Saturday, December 24, 2011

Notes for a future post on cyberpunk

I'd like to say that my political awakening was probably somewhere between Alien/Aliens (corporations will kill you for a profit) and Neuromancer (corporations will remake you to suit their needs, but man, do they have cool stuff!); so, naturally, when the fun podcast Writing Excuses attempted to define cyberpunk, I was bound to have some serious thoughts on the matter.

This post is not those serious thoughts, but only my initial thoughts/my dissent from what they said at Writing Excuses. In order:
  1. Yes, Mary Robinette Kowal is correct when she notes that the "punk" has to do with a gritty, street-level aspect. Things are not clean and perfect. In an interview, Gibson noted that the dirty sneakers in Alien was a big influence, and we can see how that's a serious change from our previous images of space travel.
  2. There's an argument about whether "cyberpunk" as a literary genre has more to do with hacker/anti-corp culture ("we'll make it ourselves") or not--and I definitely agree with Mary (again) that the "maker" culture that we live in now is only partly present in many of the foundational works of cyberpunk.

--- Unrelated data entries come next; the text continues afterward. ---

{"formula": "low-density amorphous InGaZnO4 (4.75 g/cm³)", "case": "O atom (neighbours Ga at 1.88 Å (which has 4 O), Ga at 2.03 Å (5 O), In at 2.22 Å (5 O), In at 2.27 Å (5 O)), defect-free, quenched sample 3, 1 eV broadening, energy scale calibrated to ZnO's measured peak", "xc": "r2SCAN with half a core hole", "remark": "such values missed their lab check; a learned potential made the glass", "onset of the O K-edge absorption (where the cross-section reaches 0.25 Mb) [eV]": 532.01, "centroid of the O K-edge absorption (over 528 to 548 eV) [eV]": 539.19, "peak energy of the O K-edge absorption (1st of 5 peaks) [eV]": 534.1, "peak energy of the O K-edge absorption (2nd of 5 peaks) [eV]": 536.4, "peak energy of the O K-edge absorption (3rd of 5 peaks) [eV]": 538.5, "peak energy of the O K-edge absorption (4th of 5 peaks) [eV]": 540.4}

First-principles data

| Compound | Symmetry | Case | Method | Remark | Result |
|---|---|---|---|---|---|
| amorphous ternary oxide containing gallium and zinc in a mole ratio of 1 to 2 | - | Zn atom (with a share of the trapped electrons; neighbours O at 1.98, 2.04 and 2.05 Å; nearest metal Ga at 2.38 Å; 3.55 Å from the defect) at interstitial H (charge -1; as a hydroxyl; nearest metals Zn at 2.4 Å, Ga at 2.5 Å, Zn at 2.5 Å, Zn at 2.5 Å and Ga at 3.0 Å) | r²SCAN | a learned potential made the glass; metals trap two of the electrons, and in HSE06 such forms are almost never as stable as charge +1 | number of s electrons gained within the atom's sphere on introducing the defect 0.15 |
| zinc-blende Si0.5Ge0.5 | - | hydrogen hopping between interstitial positions, an ordered alloy, path: the lowest for long-range travel, charge -1 | HSE06 | not checked against measurements | ΔP_min, lowest principal value of the transition-state elastic dipole tensor less the orientational average of the ground-state one (P > 0 for expansion) -5.2 eV; intermediate principal component of the activation elastic dipole, saddle point minus orientation-averaged ground state (positive if it expands the crystal) 2.6 eV; ΔP_max, largest principal elastic dipole of the transition state after subtracting the orientation-averaged ground-state dipole (positive for dilatation of the crystal) 2.6 eV |
| amorphous SiCN:H with a hydrogen content of 39 at.% (simulation cell Si36N22C28H54) | - | reaction Si-CH3 + NH3 → Si-NH2 + CH4 of one molecule with one Si-CH3 bond, one bond chosen as representative, 1.87 Å long, coordination 2 N + 2 C at the attacked Si and 3 H + 1 Si at the leaving C, angles to the bond at that C 110°, 111°, 113° | PBE0-D3(BJ) on r2SCAN+rVV10 geometries | barely checked against measurements; the glass is a bond-switching model; probably about 0.2 eV too low, to judge by coupled cluster on molecules | transition state energy ETS (referenced to the free gas and pristine glass) 2.08 eV; barrier to reaction from the molecule's energetically most favourable state beside the bond 1.83 eV |
| C2H5* + O* -> C2H4* + OH* on Ir (211) | - | - | r2SCAN+rVV10//rev-vdW-DF2 | not checked against measurements | reaction energy for separately adsorbed reactants and products -0.45 eV |
| Au2Be | I4/mmm | (100) top surface, current along [010], single crystal with fully diffuse surfaces | r2SCAN + a Boltzmann size-effect model | not checked against measurements; its bulk resistivity comes from a calculation that missed its lab check | square-wire resistivity at 295 K and 5 nm linewidth 24.1 uOhm cm; square-wire resistivity at 295 K and 10 nm linewidth 16.3 uOhm cm; square-wire resistivity at 295 K and 20 nm linewidth 12.2 uOhm cm |
| gas-phase reaction IrF4 → IrF3 + F | - | - | a collision-limit estimate on ωB97M-V//PBE0-D3(BJ) | not checked against measurements | maximum possible log10 k∞ at 200 °C, k∞ in s⁻¹ -23.3; maximum possible log10 k∞ at 300 °C, k∞ in s⁻¹ -16.2; maximum possible log10 k∞ at 400 °C, k∞ in s⁻¹ -11.2 |
| tetragonal ZrO2 | - | Se_O center | HSE06 | this charge state isn't settled | nearest-neighbor Se-Zr distance (charge state -2) 2.43 Å; magnitude of the Se displacement from its lattice site for defect charge -2 0.36 Å; nearest-neighbor Se-Zr distance (charge state -3) 2.53 Å; magnitude of the Se displacement from its lattice site for defect charge -3 0.38 Å; nearest-neighbor Se-Zr distance (charge state -4) 2.54 Å; magnitude of the Se displacement from its lattice site for defect charge -4 0.41 Å |
| rock-salt ScS | Fm-3m | r2SCAN structure | PBEsol + Boltzmann transport with a constant mean free path | not checked against measurements | transverse orbital magnetoresistance Δρ/ρ at Bλ = 100 T nm (averaged over three axes) 0.74 %; transverse orbital magnetoresistance Δρ/ρ at Bλ = 1000 T nm (averaged over three axes) 11 %; longitudinal orbital MR (three-axis average, field × mean free path = 100 T nm) 0.47 %; longitudinal orbital MR (three-axis average, field × mean free path = 1000 T nm) 3.7 % |
| TiN(100) (clean surface) | - | reaction Ru(EtCp)2 → C14H17Ru* + H* (by C-H scission, on the surface's metal atoms; Ru(EtCp)2 = bis(ethylcyclopentadienyl)ruthenium) at a full inhibitor layer of thiophene (bound by thiophene → C4H3S* + ½ H2; 3.9 per nm²), less one molecule per cell,, simulation cell cross-section 1.78 nm² | optB88-vdW//r2SCAN+rVV10 | not checked against measurements; from a constrained structure, not a true saddle | ETS relative to the separated reactants -0.07 eV; reaction barrier from the adsorbed state 1.28 eV; TS energy on the inhibited surface relative to that on the uninhibited surface, each at its best site -0.28 eV |
| low-k organosilicate glass (SiCOH) with a 2:3 CH3:Si ratio (Si27C18O45H54 supercell) | - | one Kr atom, in the limiting constriction of one cell, whose centre lies 1.78 Å from the nearest atom of the undistorted network, shortest contact 2.72 Å for Kr···H | PBE0-D3(BJ) on r2SCAN+rVV10 geometries | not checked against measurements; the glass is a bond-switching model; one of the path's saddles is unconfirmed, so the barrier may be too low | ETS − E_gas for permeation (TS: highest point of the easiest path through the glass, gas: free-gas reference state) 0.27 eV; diffusion energy barrier ΔE_diff (top of the easiest pathway through the glass, with the lowest-energy site as zero) 0.52 eV |
| GaAs | F-43m | ordered alloy with Sb substituting for 1 of 4 As atoms, neutral Ga4As3Sb supercell, space group P-43m, (111)[11-2] shear, all other stress components relaxed | RPBE | - | Cauchy shear stress at 21% shear strain 4.11 GPa; Cauchy shear stress at 24.5% shear strain 4.40 GPa; Cauchy shear stress at 28% shear strain 4.55 GPa; Cauchy shear stress at 31.5% shear strain 4.49 GPa; Cauchy shear stress at 35% shear strain 4.36 GPa |
| gaseous propionic acid (EtCOOH) | - | O atom (bonded to C), in the isolated-molecule limit | r2SCAN on r2SCAN+rVV10 geometries | - | ground-state partial charge on O from Bader analysis -1.20 e; Bader charge of O with the core hole (hole charge included) -0.66 e |
| amorphous In-Ga-Zn oxide (In:Ga:Zn = 2:1:1) | - | O atom (bonded to 2 In and 1 Zn at 1.86 to 2.12 Å), defect-free, quenched sample 6 | HSE06 on r2SCAN geometries | such values missed their lab check; a learned potential made the glass | C_Q(¹⁷O) 3.25 MHz |
| clean Si(001)-2×1 with rebonded SB steps | - | reaction C2H4(g) → C2H4* (addition to dangling bonds; one C atom bonds to each site) at the two atoms of the upper terrace's last dimer (bare Si and bare Si), 4.73 nm² cell | r2SCAN+rVV10 | the steps were kept buckled, though a level form with spins is lower in some methods | interatomic distance of the shorter of the two new C-Si bonds after the reaction 1.93 Å; larger of the two new carbon–silicon bond lengths in the product structure 1.94 Å |
| fluorite-type NiSi2 | - | Ta_Ni center | PBEsol | not checked against measurements | trace of the relaxation volume tensor 13.6 Å3; rate of change of formation energy with (001) in-plane biaxial tensile strain -78 meV/%; strain coefficient of the formation energy for uniaxial stress along [100], tension positive -23 meV/% |
| loss of OH from gas-phase Os(OH)4⁺ to form Os(OH)3⁺ | - | - | ωB97M-V//ωB97X-D3(BJ) | not checked against measurements | energy change on dissociation at 0 K 2.71 eV |
| thermal ALD of IrSi on Si-terminated IrSi(011) (axes b < a < c) from Ir(acac)3, then Si2H6 | - | doses: 10 Pa for 2 s then 100 Pa for 10 s, with 5 s purges, acac: acetylacetonate | a mean-field microkinetic model on RPBE//rev-vdW-DF2 (worse than guessing on published processes) | this model missed its lab check; growth from the precursor alone may be false; the model has no sink for the precursor's carbon, so any that stays limits growth; no growth of IrSi; that may be false, as this functional puts deposition too far uphill | net growth per cycle of iridium at a deposition temperature of 400 °C 0.00 atoms/nm²; net growth per cycle of silicon at a deposition temperature of 400 °C 0.00 atoms/nm² |
| Al0.25Ga0.75N with Si3N4 films on its polar faces | - | N atom (bonded to 1 H at 1.02 Å, 1 Al at 1.92 Å and 2 Ga at 1.94 to 1.97 Å; 3.5 Å from the defect's centre; 0.8 Å into the Al0.25Ga0.75N from the interface at the N face (000-1) of Al0.25Ga0.75N) at an N vacancy (charge +3; 2.3 Å into the amorphous Si3N4 from the interface at the N face (000-1) of Al0.25Ga0.75N) in a stack | HSE06 | one small model of the interface; includes a wider rearrangement of the stack | IAO atomic charge of nitrogen in the electronic ground state -0.88 e |
| amorphous multicomponent oxide with In, Ga and Zn cations in a mole ratio of 1:3:6 | - | Zn atom (with a share of the trapped electrons; neighbours O at 1.95, 2.00 and 2.02 Å; nearest metal Zn at 2.62 Å; 1.8 Å from the defect) at an O vacancy (charge 0; the missing O was bonded to 4 Zn; nearest metals Zn at 1.6 Å, Zn at 1.7 Å, Zn at 1.8 Å, Zn at 1.9 Å and Zn at 2.7 Å) | LAK ΔSCF on r2SCAN geometries | not checked against measurements; a learned potential made the glass | ΔBE(Zn 2p) relative to the Zn mean in the defect-free film 0.33 eV |
| the gas-phase dissociation MnI(CO)2 → Mn(CO)2 + I | - | - | r2SCAN-D4//ωB97X-D3(BJ) | not checked against measurements | energy required to break the bond at T = 0 K 2.58 eV |
| interstitial C at the metastable form of the coincidence interface of Al3Sc(111) with N-terminated wurtzite AlN(000-1) | - | one solute atom per 1.16 nm², matched at 4:13 surface cells, rotated by 13.9°, AlN strained by 3.2% and 3.2% | r²SCAN | not checked against measurements; an idealized interface, with no sites tried inside the AlN; the clean interface may be only metastable; the conductor would break within itself first; the fracture surfaces are metastable | energy to move a solute from an interstitial site in bulk Al3Sc to the Al3Sc fracture surface (negative if bound) -1.57 eV |
| Ru(0001) (bare) versus SiOCH, represented by methylated amorphous SiO2 with 2.8 Si–CH3 and 1.4 OH per nm² | - | initial uptake of tricarbonyl(trimethylenemethane)ruthenium after the inhibitor 1,2,4-triazole (100 Pa; a layer with a one-molecule gap in each cell wherever it stays), precursor partial pressure 10 Pa | transition-state theory on optB88-vdW//r2SCAN+rVV10 (no better than guessing on published processes) | r2SCAN+rVV10 missed its lab check on sticking probabilities; first steps on ideal surfaces, not a film's selectivity; one patch of a glass that a learned potential made; the limits are for a further step that takes 1 s or no time; the slab may have a lower form; this approach missed its lab check on selectivity; uptake on Ru(0001) is rough; uptake on SiOCH may be too low | lower bound on log10 of the ratio of uptake rates, Ru(0001) to SiOCH, at 250 °C 7.5; lower bound on log10 of the ratio of uptake rates, Ru(0001) to SiOCH, at 350 °C 6.8; maximum log10 ratio of uptake rates, Ru(0001) over SiOCH, at 250 °C (upper bound) 9.1; maximum log10 ratio of uptake rates, Ru(0001) over SiOCH, at 350 °C (upper bound) 10.3 |
| BaPb | Cmcm | r2SCAN structure, axes c < a < b | PBEsol + Boltzmann transport with a constant mean free path | the same calculation in r2SCAN missed its lab check; so anisotropic that a polycrystal's value can lie far from the mean | 1/(e·abs(mean RH)) at 295 K 0.369 ×10²² cm⁻³; μH/λ at 295 K (mean free path λ in nm) 3.41 cm² V⁻¹ s⁻¹ |
| PdSn4 | Ccce | r2SCAN structure, axes c < a < b | PBEsol + Boltzmann transport with a constant relaxation time | the same calculation in r2SCAN missed its lab check on Hall coefficients for a constant mean free path; the mean Hall coefficient's sign depends on the scattering that is assumed | weak-field ordinary Hall coefficient at 295 K with the magnetic field along the a axis 1.11 ×10⁻¹⁰ m³/C; 295 K ordinary Hall coeff. (low field, B along b, − for electrons, + for holes) 0.958 ×10⁻¹⁰ m³/C; ordinary weak-field Hall coefficient at 295 K with the field along the c axis (negative for electron-like carriers) 1.29 ×10⁻¹⁰ m³/C; ordinary ⟨RH⟩ (295 K, B → 0, orientation average) 1.12 ×10⁻¹⁰ m³/C |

For instance, Gibson's Neuromancer includes a lot of mods, but also a lot of brand-name stuff, stuff that they just collected--the military-grade "icebreaker" that they get is Chinese military, not something they made in their garage with their maker-bot.
  3. They discuss the East vs. West dynamic of cyberpunk, but that's only part of it; cyberpunk takes place in a post-industrial world, where capital is free to flow, so it's a world of globalization that extends beyond East vs. West. There's nothing really strange in doing African or Arabic cyberpunk, as all those elements exist in the foundation texts.
  4. Is there a big fear of corporations in cyberpunk? This is one of the standard academic lit readings of Neuromancer, that the corporations will do a number on your very being and we'll all end up programmable ROMs in the machine, like the Dixie Flatline construct. What that reading misses is a) how there are spaces beyond corporate control ("perversity" is one name for it, historical trauama is another); and b) how remaking of the self occurs in non-corporate settings (Dixie training Case).
  5. Similarly, does cyberpunk have a fear of technology? It seems more ambivalent to me.
  6. Does cyberpunk have a sense of wonder or a world-weariness? That's such a great question that I think I need to take a few days off to re-read "The Gernsback Continuum," which has a lot to say on this issue.